Sharing can also make sense when capacity is constrained and costs escalate as a result. Obvious examples in British Columbia are the various sharing agreements between CN and CP. The Directional Running Zone through the Fraser Canyon is the most visible of the agreements; a system advocated by others well before the railways agreed that it would be beneficial. Other agreements relate to operations within the Lower Mainland. Yet the railways still suffer constraints, especially during winter, affecting their capacity and the availability of railcars.

And now to the grain, moving from rail to shipping in Vancouver!

The evidence that all is not well in asset utilization in the port of Vancouver is evident in the number of ships at anchor in Burrard Inlet and southern BC. This has been going on for some years. The time that ships wait is wasted time, much of it to the cost of exporters. The cost of demurrage for grain ships alone was about $32 million during the crop year 2017-2018. The time that ships wait has environmental costs, as articulated by members of the Gulf Islands Trust. That ships wait is also evidence of the challenges for the railways and terminals in having the right quantity of the right commodity on hand for the arrival of ships, which have somewhat uncertain arrival times, but are planned in the content of sales contracts. The problem is by far the greatest in grain. Grain ships account for about 50 per cent of the ship-days of anchorage in relation to the port’s trade.

The logistics of grain is really complex and dynamic. The demise of the Wheat Board has enabled farmers, grain processors, grain trading companies and transporters, mainly the railways, to be more innovative and to increase efficiency. However, the dynamic behaviour adds to the challenges of keeping the various elements in sync. The railways have continued to advance train length but they may split customers car blocks to fill out train lengths, with consequences for service. The variability of rail service aggravates the challenge for the grain trading companies to manage their inventories effectively to meet vessel loading schedules. While they can increase loading rates within their existing footprint, their ability to increase their storage capacity is restricted by their footprint.

Speaking at the Canadian Transport Research Forum at the end of May, James Clements, Vice-President, Strategic Planning and Transportation Services, Canadian Pacific Railway, asked, in relation to the west coast and port logistics, “How do we optimize the use of the assets?”
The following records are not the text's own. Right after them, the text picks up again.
Computed values

Formula  Space group  Case  Functional  Remark  Result
hexagonal AlB2  P6/mmm, hexagonal  +2.4% uniaxial strain parallel to [11-20]  r2SCAN  -  V/N 8.6 A^3/atom
NaBaSeF  P4/nmm  -  r2SCAN  without LO-TO splitting  ω_max(Γ) 289 cm-1
orthorhombic Cd2Ag3  Immm, orthorhombic  -  PBEsol  -  electronic density of states near the Fermi level (within about 0.2 eV) 0.261 states/eV per atom
VRu2Si  Fm-3m  at 7.5 GPa  PBEsol  not the ground state  V/N 12.3 A^3/atom
hexagonal ZrGaSi  P-6m2, hexagonal  -  LDA  -  V/N 16.4 A^3/atom
trigonal CaAlSnH  P3m1, trigonal  -  LDA  -  lowest optical phonon frequency at Γ (imaginary shown as negative) 135.1 cm-1
hexagonal V3InC2  P6_3/mmc, hexagonal  -  HSE06  -  ΔEf -0.54 eV atom⁻¹
orthorhombic WMoIrPt  Pmmm, orthorhombic  -  PBEsol  -  computed electronic band gap 0.00 eV
KBeSb  P63/mmc  -  r2SCAN  -  reciprocal of the direction-averaged inverse hole effective mass 0.282 mₑ
triclinic NaGaP2Se3S3  P1, triclinic  -  mTASK  doubtful  reciprocal of the direction-averaged inverse hole effective mass 1.472 mₑ
rhombohedral Ba3Sb2S4Te2  R-3m, rhombohedral  -  r²SCAN+rVV10  -  theoretical density 4.991 g/cm3; average nearest-neighbour interatomic distance 3.072 Å; lattice parameter along the a axis 4.364 Å; c 62.86 Å; average nearest-neighbor distance at the 6-coordinate Ba site 3.147 Å
ThTeF2  Pmmn  -  PET-OMat-S (machine-learned potential)  -  lowest optical phonon frequency at Γ (imaginary shown as negative) 54.63 cm-1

The operations of the railways and the terminals interrelate in a complex network that should provide a flow of goods for loading the ships in a timely way. This happens for a well-integrated chain like that of potash under Canpotex. It does not happen in grain logistics, fragmented by grain and grade, and terminals carrying a range of these ‘stock keeping units’ (SKUs).

It seems that the logistic problems of the Wheat Board have been replaced with the challenges of fragmented commodity flows under capacity constraints on the railways and in the terminals. The complexity of commodity flows and of inventory management are both increased greatly by the number of terminal destinations and the number of SKUs. Given the magnitude of potential benefits some modelling / simulation exercises seem warranted to test the waters of alliances among terminals to optimize the use of their capacities.

Given sharing agreements in shipping and rail, alliances among grain terminals may be warranted. Like the rail directional running agreement, it may only be a matter of time!

Trevor Heaver chaired the transport and logistics program at the University of British Columbia for over 30 years until his retirement in 1998. His research has focused on rail and maritime economics and policy. He was the co-recipient of the 2015 Onassis Prize in Shipping.